This is a great question. I just looked it up and that was apparently seven years into their career—personally, making games has been how I've made a living for the past 11. Anyway, this is a tough one, because as you say, I do still see a lot of positive stuff in the work I overall don't think represents where I've arrived at now as an artist. And there's a lot of things I can point at as being a meaningful turning point in my career. But I think also I'm always going to be critical of my previous work—I might be really proud of everything we did on The Fate of Another World today, but if tomorrow I don't eventually look back and see all the flaws, that means I've stopped learning and growing, and I think it would be tragic if that ended up happening. So it's really about something much more ephemeral and harder to define than just "has flaws" or "am proud of." And in any event, I think that's a line that you won't know you've crossed for a long time afterwards. So honestly, I don't know if I have yet. And I don't even know if I hope I have or not. The idea that I've still got so much left to learn is exciting to me, I want things to get easier, and I want the work to get even better!

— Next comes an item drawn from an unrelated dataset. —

{"formula": "the reaction SiClF3* → SiF3* + Cl* on Si-terminated tetragonal WSi2(112)", "xc": "harmonic transition-state theory on RPBE//rev-vdW-DF2", "remark": "the reactant is unbound in this method, so this means little", "decadic logarithm of the forward rate coefficient in s⁻¹ at 200 °C": 4.7, "decadic logarithm of the forward rate coefficient in s⁻¹ at 300 °C": 6.0, "decadic logarithm of the forward rate coefficient in s⁻¹ at 400 °C": 6.9}
{"formula": "reaction Ru(acac)(CO)* → Ru(acac)* + CO* on Ru(0001)", "case": "acac: acetylacetonate", "xc": "harmonic transition-state theory on rev-vdW-DF2", "remark": "this method missed its lab check on barriers", "decadic logarithm of the forward rate coefficient in s⁻¹ at 200 °C": 10.5, "decadic logarithm of the forward rate coefficient in s⁻¹ at 300 °C": 10.7, "decadic logarithm of the forward rate coefficient in s⁻¹ at 400 °C": 10.9, "lg(k_rev/s⁻¹) at 300 °C, site-normalised, unit coverages": 11.2}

There is one other complication here, though, and it's this: I'm not actually a solo artist. As a studio, Love Conquers All Games has had team sizes of anywhere from 2-6 people, and I've worked with a few different people over the years. So it's not really just about me. And in that regard, I do think Ladykiller in a Bind was a real turning point of having a good sense of how to collaborate, and having enough confidence in Raide as a creative partner that I was excited to work off an idea he originally came up with, whereas my earlier works were purely dictated from the top down. I truly wish we had had more time to make more together. But I really did learn from that particular project that learning how to build off each other's ideas in collaboration is just as important as learning what you're doing when it comes to seeing through your own vision. And like, I'm always really proud of what the people I'm working with have done. We've all got our own growth over the course of any project, but I think there's a point where you gotta believe in what you've done because everyone else you worked with did too.
Anyway, ask again in a few years. Maybe GITCL will finally be the point where I feel like I truly know what I'm doing. But I always start off feeling confident about stuff right after I release it, and more critical over time. Right now I do feel quite proud of it! Who knows if that means I truly know what I'm doing, though.